Since it was founded in 1988, 7th Generation has been committed to making all-natural products that do no harm to the environment, the home or the people who use them. A great mission, but burdened with major issues:
- Many of their products were, historically, much less effective than their mainstream competition. Lots of trial; low repeat.
- Worse, new “all natural” competition emerged that was more fashionable and, often, more effective.
- The founder paid much more attention to the mission than to the bottom line, generating frustration with investors who expected reasonable ROI.
The Solution? It started with new leadership – the former CEO of another great natural brand, Burt’s Bees – committed to create commercial success without betraying the mission.
One of his first acts was to bring in out team to revitalize 7th Generation strategy and communications.
How you may ask?
- Map corporate strategy
- Launched new/updated products that really work
- Communicate to consumers that 7th Gen is not just the beginning of the green movement: it is the state of the art.
- Use digital media to communicate to the consumer on their terms.
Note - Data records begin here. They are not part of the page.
DFT results

According to r2SCAN shifted to the HSE06 gap, X2-LSO (#15) has a refractive index at long wavelengths of 1.80, an electronic permittivity of 3.25, a refractive index at 589 nm of 1.82, a birefringence at long wavelengths of 0.022, a birefringence at 589 nm of 0.023 and a Abbe number of 61. As measured, Lu2SiO5 (C2/c) has a refractive index of 1.82 (298 K, Ce-activated).
According to r2SCAN+rVV10 shifted to the HSE06 gap, triclinic C5H12CuN2O4 (#2) has a refractive index at long wavelengths of 1.64, an electronic permittivity of 2.71, a refractive index at 589 nm of 1.67, a birefringence at long wavelengths of 0.092, a birefringence at 589 nm of 0.108 and a Abbe number of 32.
According to r2SCAN+U shifted to the HSE06 gap, orthorhombic manganese iron oxide (Mn3Fe2O8) (#31) has a refractive index at long wavelengths of 3.18, an electronic permittivity of 10.1, a refractive index at 589 nm of 2.13, a birefringence at long wavelengths of 0.890, a birefringence at 589 nm of 0.894 and an onset of direct absorption at 1 per μm of 0.62 eV.
At the r2SCAN shifted to the HSE06 gap level, rhombohedral protactinium neptunium oxide (Pa2NpO7) (#166) shows a refractive index at long wavelengths of 2.20, an electronic permittivity of 4.85, a refractive index at 589 nm of 2.26, a birefringence at long wavelengths of 0.026, a birefringence at 589 nm of 0.019 and a Abbe number of 25.
According to r2SCAN shifted to the HSE06 gap, monoclinic lithium copper fluoride (LiCuF3) (#9) has a refractive index at long wavelengths of 1.54, an electronic permittivity of 2.37, a refractive index at 589 nm of 1.56, a birefringence at long wavelengths of 0.046, a birefringence at 589 nm of 0.052 and a Abbe number of 30.
According to r2SCAN+rVV10 shifted to the HSE06 gap, hexagonal Fr3IO (#194) has a refractive index at long wavelengths of 1.92, an electronic permittivity of 3.68, a refractive index at 589 nm of 2.00, a birefringence at long wavelengths of 0.011, a birefringence at 589 nm of 0.027 and an onset of direct absorption at 1 per μm of 2.68 eV.
At the r2SCAN shifted to the HSE06 gap level, monoclinic calcium indium ruthenium oxide (Ca2InRuO6) (#12) shows a refractive index at long wavelengths of 2.28, an electronic permittivity of 5.19, a refractive index at 589 nm of 2.44, a birefringence at long wavelengths of 0.043, a birefringence at 589 nm of 0.081 and an onset of direct absorption at 1 per μm of 2.59 eV.
According to r2SCAN+rVV10 shifted to the HSE06 gap, monoclinic magnesium telluride (Mg2Te3) (#15) has a refractive index at long wavelengths of 3.16, an electronic permittivity of 9.96, a refractive index at 589 nm of 4.23, a birefringence at long wavelengths of 0.896, a birefringence at 589 nm of 2.056 and an onset of direct absorption at 1 per μm of 2.14 eV.
According to r2SCAN+U shifted to the HSE06 gap, monoclinic iron oxide (Fe15O16) (#12) has a refractive index at long wavelengths of 2.23, an electronic permittivity of 4.98, a refractive index at 589 nm of 2.38, a birefringence at long wavelengths of 0.166, a birefringence at 589 nm of 0.277 and an onset of direct absorption at 1 per μm of 2.59 eV.
At the r2SCAN+rVV10 shifted to the HSE06 gap level, orthorhombic cesium palladium uranium selenide (Cs2Pd3USe6) (#69) shows a refractive index at long wavelengths of 2.63, an electronic permittivity of 6.89, a refractive index at 589 nm of 2.85, a birefringence at long wavelengths of 0.220, a birefringence at 589 nm of 0.265 and an onset of direct absorption at 1 per μm of 1.67 eV.
According to r2SCAN+rVV10 shifted to the HSE06 gap, orthorhombic francium plutonium oxide (Fr2PuO3) (#36) has a refractive index at long wavelengths of 1.91, an electronic permittivity of 3.63, a refractive index at 589 nm of 1.95, a birefringence at long wavelengths of 0.086, a birefringence at 589 nm of 0.104 and a Abbe number of 29.
According to r2SCAN shifted to the HSE06 gap + SOC, trigonal barium lead tantalum oxide (Ba3PbTa2O9) (#164) has a refractive index at long wavelengths of 2.12, an electronic permittivity of 4.51, a refractive index at 589 nm of 2.19, a birefringence at long wavelengths of 0.023, a birefringence at 589 nm of 0.031 and a Abbe number of 23.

Computed values

GW (G0W0@PBEsol) run on NbIrPb (F-43m), on the lattice of NbIrSn finished: computed smallest direct gap = 1.883 eV
PET-OMat-S (machine-learned potential) run on As3 In5 N2 (I-4m2, tetragonal) finished: elastic constant C44 = 36.37 GPa, Poisson's ratio (Hill average) = 0.312, Vickers hardness (empirical estimate) = 4.376 GPa, longitudinal speed of sound in a polycrystal = 4.246 km/s, transverse speed of sound in a polycrystal = 2.217 km/s, elastic Debye temperature = 258.6 K
HSE run on PdAgO2 (Pmmm) finished: lowest optical phonon at the zone centre (negative if imaginary) = 122.7 cm⁻¹
SevenNet-l3i5 (machine-learned potential) run on Co2 Sn3 (P-3m1, trigonal), on the lattice of Co2In3 finished: lowest optical phonon at the zone centre (negative if imaginary) = 54.07 cm⁻¹
DFT-LDA run on C6 Hf5 Nb1 (P-3m1, trigonal) finished: density of states within about 0.4 eV of the Fermi level = 0.214 states/eV per atom
PET-OMat-S (machine-learned potential) run on Ba3 Fe2 S6 (I4/mmm, tetragonal) (remark: not the ground state) finished: shear modulus (Hill average) = 20.25 GPa, Young's modulus (Hill average) = 52.40 GPa, elastic constant C11 = 69.22 GPa, elastic constant C12 = 33.93 GPa, elastic constant C13 = 22.93 GPa, elastic constant C33 = 83.22 GPa
GGA-PBEsol run on Cl6 In1 Mg1 Tl1 (P312, trigonal) finished: computed band gap = 3.20 eV
PET-MAD-S 1.6 (machine-learned potential) run on Zn6S2Te3Se (Cm) finished: lowest optical phonon at the zone centre (negative if imaginary) = 44.95 cm⁻¹
HISS run on WVSi2C4 (P3m1) finished: computed band gap = 0.00 eV
r²SCAN run on chalcopyrite ZnSnP2 (I-42d), -1.5% uniaxial strain along [110] finished: lattice constant a = 5.609 Å, lattice constant c = 11.40 Å, density = 4.556 g/cm³, mean distance to the nearest neighbour = 2.404 Å, shortest distance from Zn to its first shell of neighbours = 2.367 Å, longest distance from Zn to its first shell of neighbours = 2.377 Å [measured: unstrained ZnSnP2 (I-42d): a = 5.65, c = 11.3 Å; unstrained ZnSnP2 (chalcopyrite, I-42d): density = 4.52 g/cm³ (298 K, X-ray)]
GGA-PBEsol run on Cd1 Mg5 O6 (P-6m2, hexagonal), on the lattice of Mg5ZnO6 finished: onset of strong absorption (10 per μm) = 4.573 eV, reflectance at 589 nm = 9.993 %, refractive index at 589 nm = 1.915, extinction coefficient at 589 nm = 0.118, refractive index at 193 nm = 1.954, extinction coefficient at 193 nm = 0.438
r²SCAN run on Sr2Y2AgAuSe2Te4 (Amm2) finished: volume = 28.9 Å³/atom
r²SCAN+rVV10 run on As2 Hg1 Sn1 (I-42d, tetragonal) finished: volume = 28.2 Å³/atom
GGA-PBEsol run on Mo1 O12 Tl6 (R-3, rhombohedral) finished: formation energy = -0.98 eV/atom
mBJ run on Ag1 Cl2 Rb1 (P4/nmm, tetragonal) finished: electron effective mass = 0.51 m_e
SevenNet-0+D3(BJ) (machine-learned potential) run on Ir1 S1 Sn1 (P2_1/c, monoclinic) finished: volume = 18.6 Å³/atom
HSE run on Al4 Ga1 N2 P3 (I-4m2, tetragonal) finished: formation energy = -0.71 eV/atom
MS0 run on Ba2 S1 Se1 Te2 (P1, triclinic), +2.4% biaxial strain in the (001) plane finished: energy relative to the unstrained cell = 6.805 meV/atom, mean in-plane stress, positive in tension = 1.156 GPa
r²SCAN+rVV10 run on Ag1 In1 O4 Zn2 (I-42m, tetragonal) finished: volume = 13.6 Å³/atom
GGA-PBEsol run on Al1 Ga1 Hg1 Se1 Te3 (P1, triclinic) finished: bulk modulus = 32 GPa
r²SCAN run on Al1 Co1 Ge1 (P4/nmm, tetragonal), -1% biaxial strain in the (110) plane (remark: without LO-TO splitting) finished: highest zone-center phonon = 385 cm-1
rSCAN run on Ti3S5Te (P31m) (remark: doubtful: it includes the strain energy of another functional's geometry) finished: formation energy = -1.38 eV/atom
PET-OMat-S (machine-learned potential) run on Ni3 Sc2 Y1 (P4/mmm, tetragonal) finished: lowest optical phonon at the zone centre (negative if imaginary) = 77.39 cm⁻¹
DD-RSH-CAM run on Ag2Ga2S3Te (C2), +3% biaxial strain in the (001) plane, other dimensions held finished: computed smallest direct gap = 2.072 eV
GGA-PBEsol run on Al2 O3 (R3m, rhombohedral), +1.2% biaxial strain in the (10-10) plane finished: volume = 9.3 Å³/atom [measured: unstrained Al2 O3 (R-3c): volume = 8.50 Å³/atom (diffraction)]
GGA-PBEsol run on In2Te (R-3m), at 6 GPa (remark: without LO-TO splitting) finished: highest zone-center phonon = 156 cm-1
MS2 run on Hf5Hg (P4/mmm) finished: density of states within about 0.2 eV of the Fermi level = 1.122 states/eV per atom
HSE run on Br4 F4 K3 Rb1 (Amm2, orthorhombic) finished: longitudinal speed of sound in a polycrystal = 2.960 km/s, transverse speed of sound in a polycrystal = 1.386 km/s, elastic Debye temperature = 157.8 K
vdW-DF run on Cu1 Na1 Se1 (P-6m2, hexagonal) finished: shear modulus (Hill average) = 15.99 GPa, Young's modulus (Hill average) = 41.80 GPa, elastic constant C11 = 95.95 GPa, elastic constant C12 = 48.27 GPa, elastic constant C13 = 7.27 GPa, elastic constant C33 = 46.32 GPa
r²SCAN run on Ca1 Rh2 Sc1 (P4/mmm, tetragonal) finished: resistivity at 300 K = 3.5 μΩ cm
GGA-PBEsol run on Sc2SiGe (Amm2), +2.25% shear strain between [010] and [001] (remark: without LO-TO splitting) finished: highest zone-center phonon = 341 cm-1
GGA-PBEsol run on Sb1 Ta1 Zn2 (I-4m2, tetragonal) finished: density of states within about 0.2 eV of the Fermi level = 0.182 states/eV per atom, mean Fermi velocity = 3.727 10⁵ m/s, shear modulus (Hill average) = 72.98 GPa, Young's modulus (Hill average) = 184.8 GPa, elastic constant C11 = 205.5 GPa, elastic constant C12 = 108.9 GPa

These 7th Gen on-line films hit hard at the negative impact of mainstream big CPG brands that compel consumers to reconsider their current choices and give them better alternatives that serve the health of their family. And the planet.
The result? 7th Generation sales accelerated to $200MM, results so successful that global CPG leader, Unilever, purchased the company for $250MM in 2016 to be their flagship entry into the green space. A stellar example of managing to the “Triple Bottom Line”: good for the consumer, good for the planet, good for the investor.